I have long had misgivings about what the GCSE English language exam requires from students in terms of their reading, thinking and writing about everyday texts. These surface almost every time I open a GCSE English textbook, and look for worthwhile exercises to set. The emphasis page after page on a microscopic scrutiny of language devices and media techniques employed in such prosaic forms as the informative website, the glossy advertisement or the newspaper editorial, dampens my spirits – and I would imagine, must equally depress many students and their teachers. Surely the study and practice of English for public examination at 16 need not be as arid as this?
To illustrate what I mean, here is detail of an exercise in analysing a letter of argument to a newspaper. The textbook from which it is taken was published by a leading examination board in 2010. The argument advanced is that motorists should drive with more thought for cyclists – a good and relevant topic for teenagers. However, the associated task does not lead to any discussion of issues and experiences ; instead it has the student focus on rhetorical analysis: matching certain phrases in the letter, such as – It makes me so cross – My husband is a keen cyclist who has been riding bikes for many years – just a few cuts and bruises – It happens all too often – Some cyclists may be putting themselves in danger – to comment statements, such as – implies a criticism by asking a question rather than directly attacking – shows that she has a knowledge of the subject – states her feelings in a very measured way – understates any possibly ‘dramatic’ information – recognises there are two sides to a problem. … and so on.
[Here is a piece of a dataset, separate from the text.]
We ran HSE06 on r²SCAN geometries on P42/mnm SnO2 with [Br_O] = 1.7×10²¹ cm⁻³ (3.12% of O sites) (periodic array of neutral dopants, at the undoped r2SCAN lattice, site symmetry m, no spin-orbit coupling) (remark: this method missed its lab check; another form is close in energy, and other methods may prefer it) and found that its E_F − E_V is 4.270 eV, its doping-induced increase in optical bandgap is 1.679 eV, its electron effective mass from the plasma frequency is 0.435 m0 and its bare plasma frequency ω_p is 2.34 eV. When the reaction Ru(Me-amd)* → Ru* + Me-amd* on Ru/Si-terminated CsCl-type RuSi(110) (Me-amd: N,N'-dimethylacetamidinate) is calculated with harmonic transition-state theory on rev-vdW-DF2 (remark: this method missed its lab check on barriers), the log10 of the forward rate coefficient in s⁻¹ at 200 °C is 3.7, the log10 of the forward rate coefficient in s⁻¹ at 300 °C is 5.0, the log10 of the forward rate coefficient in s⁻¹ at 400 °C is 5.9 and the log10 of the site-normalized backward rate constant in s⁻¹ at unit coverages, 300 °C is 8.6. When the gas-phase reaction Sb(SiMe3)3 + HF → Sb(SiMe3)2F + SiHMe3 is calculated with CCSD(T)//PBE0-D3(BJ) (remark: not checked against measurements), the ΔrH(298 K) is 37.0 kJ mol⁻¹. When (La, Al) co-substituted perovskite SrTiO3 (1 La on Sr sites and 1 Al on Ti sites per 4 formula units) (lowest-energy arrangement identified, (001) epitaxial film, biaxial misfit strain -1%, P2, a_pc ≤ b_pc) is calculated with PBEsol (remark: the same calculation in r2SCAN+rVV10 missed its lab check; for one orientation of the dopants; r2SCAN+rVV10 missed a lab check of how strain shifts anatase's soft mode; omits the quantum motion that keeps real SrTiO3 non-polar), the wavenumber of the soft transverse optical phonon polarised along a is 92 cm-1, the frequency of the soft mode polarized along b is 42 cm-1, the soft phonon frequency for polarization along c is 144 cm-1, the soft-mode fraction of the ionic dielectric tensor component ε_ion,aa is 0.13, the proportion of the ionic dielectric response along b arising from the soft phonon is 0.31 and the Δε_soft/ε_ion along c is 0.41. When the reaction Si2H6* + Cl* → SiH3SiH2* + HCl* on Si-terminated ZrSi2(021) (axes c < a < b) is calculated with harmonic transition-state theory on r²SCAN+rVV10//rev-vdW-DF2 (remark: the same calculation in rev-vdW-DF2 missed its lab check on barriers), the log10 of the site-normalized backward rate constant in s⁻¹ at unit coverages, 300 °C is 5.6. When CuNiSb2 in P-3m1, no. 164 ((0001)-oriented single crystal, current direction [11-20], completely diffuse boundary scattering at the surfaces) is calculated with r²SCAN + a Boltzmann size-effect model (remark: not checked against measurements; its bulk resistivity comes from a calculation that missed its lab check), the 295 K resistivity of a square nanowire, 5 nm × 5 nm cross-section is 28.0 micro-ohm cm, the 295 K resistivity of a square nanowire, 10 nm × 10 nm cross-section is 17.9 micro-ohm cm and the 295 K resistivity of a square nanowire, 20 nm × 20 nm cross-section is 12.8 micro-ohm cm. When the reaction Si-H* + MoO2Br2 → Si-(MoO2Br2·H)* on Si(100)-(2×1):H with one H per dimer atom (1.18 nm² supercell) is calculated with r²SCAN+rVV10 (remark: not checked against measurements), the ΔE, separated reactants → adsorbed products is -0.67 eV. We ran HSE06 on r²SCAN+rVV10 geometries on tetragonal (P42/nmc) ZrO2 doped with 6.25 at.% Ti (cation basis) (ε_xx = ε_yy = +3% referred to the polar phase's (111) plane, this phase's own lowest-energy orientation, one SQS realization, Zr30Ti2O64) (remark: not checked against measurements; the tetragonal cell is distorted, and is tetragonal only on average) and found that its calculated band-gap energy (counting any defect levels) is 5.13 eV.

The sample given is incomplete, so I don’t recommend trying it: but the point is, how can this type of exercise be expected to appeal to 16-year-olds aspiring to become more articulate? To me it seems a quite perverse approach to the exploration and cultivation of language. Get the students rather to express their opinions and tell their stories: on the ‘cyclist versus the motorist’ as on all other topical issues , let us have tasks more engaging to the imagination.
Perhaps as the GCSE is phased out and the English Baccalaureate is phased in, some of this will naturally be swept away. We shall see.
But in the mean time, if I am to be an examiner next summer, I hope I get my first choice – to mark the Literature paper.